This question is a bit urgent, as I have written this in my Master's thesis and I have to submit it next week!
Proposition: Let $X_\Sigma$ be a toric variety without torus factors, meaning that the minimal generator of the rays $u_\rho$ generate the whole lattice $N$, then with $r=|\Sigma(1)|$ (the number of one-dimensional cones of the fan) we get the isomorphism $$ \operatorname{Cl}(X_\Sigma)\simeq \mathbb{Z}^{r-n} $$ Proof. We take the exact sequence from CLS ("Toric varieties" from Cox, Little, Schenck) Theorem 4.1.3 (p. 172) together with the remark directly above: $$ 0 \longrightarrow M\simeq \mathbb{Z}^n \longrightarrow \operatorname{Div}_{T_N}(X_\Sigma)\simeq \bigoplus_{\rho\in\Sigma(1)} \mathbb{Z} D_\rho\longrightarrow \operatorname{Cl}(X_\Sigma)\longrightarrow 0. $$ This simplifies to the short exact sequence $$ 0 \longrightarrow \mathbb{Z}^n \longrightarrow \mathbb{Z}^{r} \longrightarrow \operatorname{Cl}(X_\Sigma)\longrightarrow 0 $$ and with the homomorphism theorem, i.e. for any homomorphism $f:G\to H$ we have $G/\ker f \simeq \operatorname{im}f$ which yields the claim. $\square$
I don't think this is true, as CLS (and other resources) add a finite group to the divisor class group.
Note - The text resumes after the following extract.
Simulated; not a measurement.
{"formula": "Au5Sn", "space_group": "R32", "property": "shifts of the vibrations at Γ with pressure", "method": {"name": "harmonic modes at Γ, from force constants by perturbation theory in r²SCAN, in cells with 2% less and more volume, with the shape and atoms relaxed", "program": "The DFT code, with our own scripts for the modes and their slopes", "known_error": "In our only test on a metal, Sb, the slope was nearly twice the measured one, while in 14 insulators without moments, half of 62 measured slopes, all under 10 cm⁻¹ per GPa, were met within 0.4."}, "notes": ["A Grüneisen parameter is −d ln ν/d ln V, and a slope is that times the frequency over the bulk modulus, both at zero pressure and 0 K.", "Under 50 cm⁻¹ neither a Grüneisen parameter nor a slope counts as a value, since a small error in the forces can change them much.", "In our tests, two codes' Grüneisen parameters differed by up to 0.15 for lines above 170 cm⁻¹, and mostly by up to 0.4 for those from 90 to 150, and none under 90 was compared. For a line near 90 cm⁻¹ that pressure softens fast, they were −5.9 and −4.4.", "In our tests on 20 non-magnetic metals in r²SCAN, 1.5 times the k-points along each axis changed the highest line's Grüneisen parameter by 3% or less in 18, and by 10 and 14% in the other two.", "The k-points can move a metal's low modes far: in our tests a denser mesh raised one by half in one metal, and made a large imaginary one real in another.", "The values leave out spin–orbit coupling."], "caution": "Some of these results are doubtful; see the notes after them.", "values": {"highest_mode_slope_cm-1_per_GPa": 3.3, "highest_mode_gruneisen_parameter": 3.2, "least_gruneisen_parameter_of_modes_from_50_cm-1": 3.2, "modes": [{"frequency_cm-1": 34, "symmetry": "E", "allowed_in": "Raman and infrared", "gruneisen_parameter": null, "slope_cm-1_per_GPa": null, "kinetic_energy_and_motion": "Au 99%"}, {"frequency_cm-1": 53, "symmetry": "A2", "allowed_in": "infrared", "gruneisen_parameter": 5.3, "slope_cm-1_per_GPa": 2.2, "kinetic_energy_and_motion": "Au 67%, Sn 33%"}, {"frequency_cm-1": 54, "symmetry": "E", "allowed_in": "Raman and infrared", "gruneisen_parameter": 3.9, "slope_cm-1_per_GPa": 1.6, "kinetic_energy_and_motion": "Au 85%, Sn 15%"}, {"frequency_cm-1": 54, "symmetry": "A1", "allowed_in": "Raman", "gruneisen_parameter": 3.7, "slope_cm-1_per_GPa": 1.6, "kinetic_energy_and_motion": "Au 100%"}, {"frequency_cm-1": 80, "symmetry": "E", "allowed_in": "Raman and infrared", "gruneisen_parameter": 4.2, "slope_cm-1_per_GPa": 2.6, "kinetic_energy_and_motion": "Au 91%"}, {"frequency_cm-1": 95, "symmetry": "E", "allowed_in": "Raman and infrared", "gruneisen_parameter": 3.8, "slope_cm-1_per_GPa": 2.8, "kinetic_energy_and_motion": "Au 71%, Sn 29%"}, {"frequency_cm-1": 101, "symmetry": "A2", "allowed_in": "infrared", "gruneisen_parameter": 4.2, "slope_cm-1_per_GPa": 3.3, "kinetic_energy_and_motion": "Au 66%, Sn 34%"}, {"frequency_cm-1": 106, "symmetry": "A1", "allowed_in": "Raman", "gruneisen_parameter": 3.4, "slope_cm-1_per_GPa": 2.8, "kinetic_energy_and_motion": "Au 100%"}, {"frequency_cm-1": 107, "symmetry": "E", "allowed_in": "Raman and infrared", "gruneisen_parameter": 3.6, "slope_cm-1_per_GPa": 3.0, "kinetic_energy_and_motion": "Au 65%, Sn 35%"}, {"frequency_cm-1": 132, "symmetry": "A2", "allowed_in": "infrared", "gruneisen_parameter": 3.2, "slope_cm-1_per_GPa": 3.3, "kinetic_energy_and_motion": "Au 78%, Sn 22%"}], "bulk_modulus_GPa": 129, "percent_change_of_axes_for_1_percent_of_volume": {"a": 0.33, "c": 0.34}}, "structure": {"cell": {"a": 5.133, "c": 14.511}, "sites": [["Au", "6c", 0, 0, 0.1698], ["Au", "9d", 0.6716, 0, 0], ["Sn", "3b", 0, 0, 0.5]], "relaxed_in": "r²SCAN", "starting_structure": "a measured one from the Crystallography Open Database"}, "ground_state": {"method": "r²SCAN", "program": "dft", "energy_above_hull_meV_per_atom": 36, "magnetic_order": "none"}, "notes_on_the_results": {"notes": ["If it's really a metal, free electrons largely hide the infrared lines.", "A separate calculation of its harmonic spectrum, by frozen waves, found no imaginary mode at its own wavevectors."]}, "run_times": {"this_property": ["r²SCAN relaxation in a fixed cell, 7 runs (6 atoms, 800 k-points): from 8 s (1 step) to 23 s (3 steps) on 16 vCPUs (Intel Xeon), summing to 1.7 min.", "r²SCAN DFPT Γ-point phonons with their ground state, 3 runs (6 atoms, 800 k-points): 13 to 17 min each on 16 vCPUs (Intel Xeon), summing to 44 min.", "Together these used 12 vCPU-hours."]}}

If $\Sigma$ contains an $n$-dimensional cone, I have found out that $\operatorname{Pic}(X_\Sigma)\simeq \mathbb{Z}^{r-n}$, but only if $\Sigma$ is smooth, we have an equality with $\operatorname{Cl}(X_\Sigma)$.
Where is my logical error, or can someone provide a counterexample? This proof seems to be too simple that nobody else would already have found it.